▸ ACTIVITY LIST
a – What one-word answer does the blog post on decontextualization give to the question of what is wrong with the mainstream cognitive science view of internal representation?
b – Please explain why, according to the blog post on decontextualization, practitioners of the emerging field of cognitive science sought abstract intellectual modeling tools like those used in physics. Keep it to one to three sentences.

READING PASSAGE below:

Sunday, December 6, 2009

Decontextualization, Part 1: Sum Ergo Cogito

In my last post I asked "what is wrong with the mainstream cognitive science view of internal 
representation?" (more or less). The answer in a word: decontextualization. There are many  directions the Western intellectual tradition might have taken in building on the Greek's skepticism and attempts to explain how we manage to perceive and act (largely) adaptively while connected to the world only by our senses. One interesting direction might have been to notice that we are also always acting in the world, and our senses are exquisitely tuned for successful interaction with our particular needs and niches in the environment which we share with other living things. We could have looked to a broader context, asking ourselves what about living creatures' interaction with their surroundings allows them to do what they do. For one thing is certainly true - all of us are always doing something, and often the stakes are high.

Instead, with a few brief diversions like the Romantics, we went into our heads. We interpreted veridical perception as a "problem" and created centuries of Gedanken experiments to try to puzzle it out. In short, we fell in love with the kind of formal reasoning that at least seems to be unique to us humans. Later, in response to the difficulty of applying the strict experimental approach of Behaviorism to our "higher" faculties, practitioners of the emerging field of cognitive science sought the same kind of abstract intellectual modeling tools that are so helpful in physics. When I was in graduate school many of us used to call this "physics envy." In trying to understand our own cognitive capabilities in terms of internal representation and other formal structures, huge edifices of "black box" mechanisms have been created in apparent violation of Occam's razor. How can the "simplest explanation" include so many constructs for the operation of perception, memory, logical reasoning, language, attention, and even computation when the physiological operations of the brain that MUST underlie these phenomena are completely unknown, or at best still so poorly understood? Why do we continue to deny the existence of many of these cognitive capacities to other animals when their success in navigating the world in spite of problems that have vexed us since the Greeks is self evident?

End of READING PASSAGE.
DATASET below:

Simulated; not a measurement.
{"formula": "BaAuSb", "space_group": "P-6m2", "property": "band gap", "method": {"name": "HSE06, without phonons or spin–orbit coupling, but for the values that name the coupling", "program": "dft", "known_error": "In our tests HSE06 closed several narrow gaps, of up to 0.3 eV, and an optical one of 0.75 eV. A zero can also be false where the real crystal has a lower symmetry."}, "structure": {"cell": {"a": 4.741, "c": 4.744}, "sites": [["Ba", "1a", 0, 0, 0], ["Au", "1d", "1/3", "2/3", 0.5], ["Sb", "1f", "2/3", "1/3", 0.5]], "relaxed_in": "r²SCAN+rVV10", "starting_structure": "a calculated one from the Alexandria database"}, "values": {"band_gap_eV": 0.0, "band_gap_with_spin_orbit_eV": 0.0}, "ground_state": {"method": "r²SCAN+rVV10", "program": "dft", "energy_above_hull_meV_per_atom": 19, "band_gap_eV": 0.0, "band_gap_with_spin_orbit_eV": 0.0, "magnetic_order": "none"}, "notes_on_the_results": {"notes": ["When HSE06 is made self-consistent with spin–orbit coupling, there is still no gap.", "The remaining notes are on the crystal's structure and ground state.", "The crystal lies 19 meV per atom above another structure of this formula, a measured one (COD 2200818) in space group P6_3/mmc."]}, "run_times": {"this_property": ["HSE06 single point with band energies (3 atoms, 6×6×6 k-mesh, bands at 2 k-points): 17 s on 16 vCPUs (AMD EPYC).", "r²SCAN+SOC single point with band energies (3 atoms, 7×7×7 k-mesh, with a search for the band edges over many further k-points): 18 s on 4 vCPUs (AMD EPYC).", "HSE06+SOC single point with band energies (3 atoms, 6×6×6 k-mesh, bands at 1 k-point): 92 s on 16 vCPUs (AMD EPYC).", "r²SCAN single point, 2 runs (3 atoms): 6 s (5×5×5 k-mesh) and 23 s (14×14×14 k-mesh) on 4 vCPUs.", "r²SCAN single point with band energies (3 atoms, 9×9×9 k-mesh, bands at 200 k-points): 16 s on 4 vCPUs (AMD EPYC).", "Together these used 33 vCPU-minutes."]}}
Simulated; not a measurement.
{"formula": "Sr3ZnPdO6", "space_group": "R-3c", "property": "large polarons", "method": {"name": "r²SCAN, by Fröhlich's model and Feynman's solution of it, from the band masses, the Born charges and the vibrations at Γ", "program": "dft", "known_error": "In our tests on six simple semiconductors and halides, the electrons' coupling lay within 20% of the value that follows from measurements in five (listed by Devreese, arXiv:cond-mat/0004497) and was half of it in CuCl (whose measured phonon we took from memory), and holes, edges of d or f bands and compounds of Pb, Bi or Po weren't tested."}, "notes": ["Masses are in electron masses, at the polar phonons' energy from each band edge, and α is the Fröhlich coupling. The model leaves out short-range forces, which can trap a carrier whatever its α.", "Here k is in the reciprocal vectors of the cell that is given.", "The remaining notes are on the crystal's structure and ground state.", "The gap of an oxide of Zn, Cd, In or tetravalent Sn in r²SCAN is often half the real one."], "structure": {"cell": {"a": 9.607, "c": 11.12}, "sites": [["Sr", "18e", 0.3658, 0, 0.25], ["Zn", "6a", 0, 0, 0.25], ["Pd", "6b", 0, 0, 0], ["O", "36f", 0.0211, 0.1731, 0.3871]], "relaxed_in": "r²SCAN", "starting_structure": "a guess, made by putting other elements into another crystal's structure, and relaxing or resizing it with learned potentials"}, "values": {"electron_frohlich_coupling": null, "electron_polaron_binding_meV": null, "electron_polaron_mass_m_e": null, "hole_frohlich_coupling": 3.64, "hole_polaron_binding_meV": 196, "hole_polaron_mass_m_e": 5.1, "mean_longitudinal_polar_phonon_meV": 51}, "ground_state": {"method": "r²SCAN", "program": "dft", "energy_above_hull_meV_per_atom": 0, "magnetic_order": "none"}, "notes_on_the_results": {"notes": ["ε∞ is 4.57 and ε₀ is 13.4, and 1/ε∞ − 1/ε₀, as a mean over directions, is 0.144. The longitudinal polar modes that screen most lie between 32 and 79 meV.", "Electrons, at a point near k = (0.37, 0, 0.52): their bands are flat in some direction, so they have no mass, and the model doesn't apply.", "Holes, at the zone-boundary point k = (0.5, 0.5, 0): the conductivity mass is 2.0, and α uses ⟨√m⟩² = 2.2. Summed over the polar modes, α is 3.64, and with a mean phonon of 51 meV the length √(ħ/2mω) is 5.8 Å. The polaron is bound by 196 meV, and its mass is 5.1. By direction and band, the masses run from about 1.2 to 4.5 or more, so one mass stands for them only roughly. So heavy a carrier, with so short a length, may really be a small polaron, which this model doesn't describe."]}, "run_times": {"this_property": ["r²SCAN DFPT Γ-point phonons, permittivity and Born charges with their ground state (22 atoms, 54 k-points, further k-points of its own for the field's response): 45 s on 16 vCPUs (AMD EPYC).", "r²SCAN single point with band energies, 2 runs (22 atoms, 32 k-points): 13 s (bands at 105 k-points) and 27 s (bands at 197 k-points) on 16 vCPUs (AMD EPYC).", "r²SCAN single point with band energies (22 atoms, 32 k-points, bands at 1 k-point): 10 s on 4 vCPUs (AMD EPYC).", "Together these used 23 vCPU-minutes."]}}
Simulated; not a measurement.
{"formula": "KOs2O6", "space_group": "Fd-3m", "property": "altermagnetism and spin splitting", "method": {"name": "r²SCAN", "program": "dft", "known_error": "Its classing of a given order agreed with a second analysis for all 137 antiferromagnets in our tests, so it is as sure as the calculated order and structure."}, "notes": ["These values belong to the calculated collinear order, which may well not be the real one, and another order would have others.", "The values leave out spin–orbit coupling.", "The remaining notes are on the crystal's structure and ground state.", "A real form can lie above another if it is made at high pressure or temperature. DFT can also misrank two forms, as r²SCAN puts rutile above anatase, and hcp Co above bcc.", "Without a U, r²SCAN can turn an insulating oxide or halide with moments into a metal.", "The magnetic orders were compared without spin–orbit coupling, which is strong on Os, and can change which is lowest.", "r²SCAN can give a metal moments that are too large, or that the real one lacks, and can choose the wrong order."], "caution": "Some of these results are doubtful; see the notes after them.", "structure": {"origin_choice": 2, "cell": {"a": 10.088}, "sites": [["K", "8a", 0.125, 0.125, 0.125], ["Os", "16d", 0.5, 0.5, 0.5], ["O", "48f", 0.433, 0.125, 0.125]], "relaxed_in": "r²SCAN", "starting_structure": "a measured one from the Crystallography Open Database"}, "values": {"is_altermagnet": false, "largest_spin_moment_within_a_sphere_μB": 0.66, "best_other_order_less_best_altermagnet_meV_per_magnetic_atom": null}, "ground_state": {"method": "r²SCAN", "program": "dft", "energy_above_hull_meV_per_atom": 20, "magnetic_order": "antiferromagnetic"}, "notes_on_the_results": {"notes": ["In the calculated order, spins are opposed in 2/3 of the Os–Os pairs at 3.57 Å. The real crystal's pattern can be another.", "It isn't an altermagnet, since a translation takes one spin's atoms to the other's, which makes the two spins' bands the same at every k-point. Of the orders that were searched, the best altermagnet lies within 4 meV per Os of it, which is too close to rank. That compares the best order of each sort on the structure and k-points of the search's rougher runs, and so leaves out what each gains by relaxing. The two oppose about the same shares of the near pairs of spins, so a list of orders by those shares may show them as one.", "The remaining notes are on the crystal's structure and ground state.", "The crystal lies 20 meV per atom above another structure of this formula, one from the Materials Project in space group P-1.", "In its magnetic order, a distortion shifts atoms by up to 0.09 Å, which is averaged out in the structure that is given.", "Spin–orbit coupling takes the ground state's density of states at the Fermi level from 0.25 to 0.33 per eV per atom."]}}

End of DATASET.

▸ EXERCISE SOLUTIONS
a – Decontextualization.

b – They turned to such tools in response to the difficulty of applying the strict experimental approach of Behaviorism to our "higher" faculties. Abstract modeling tools of this kind are described as very helpful in physics.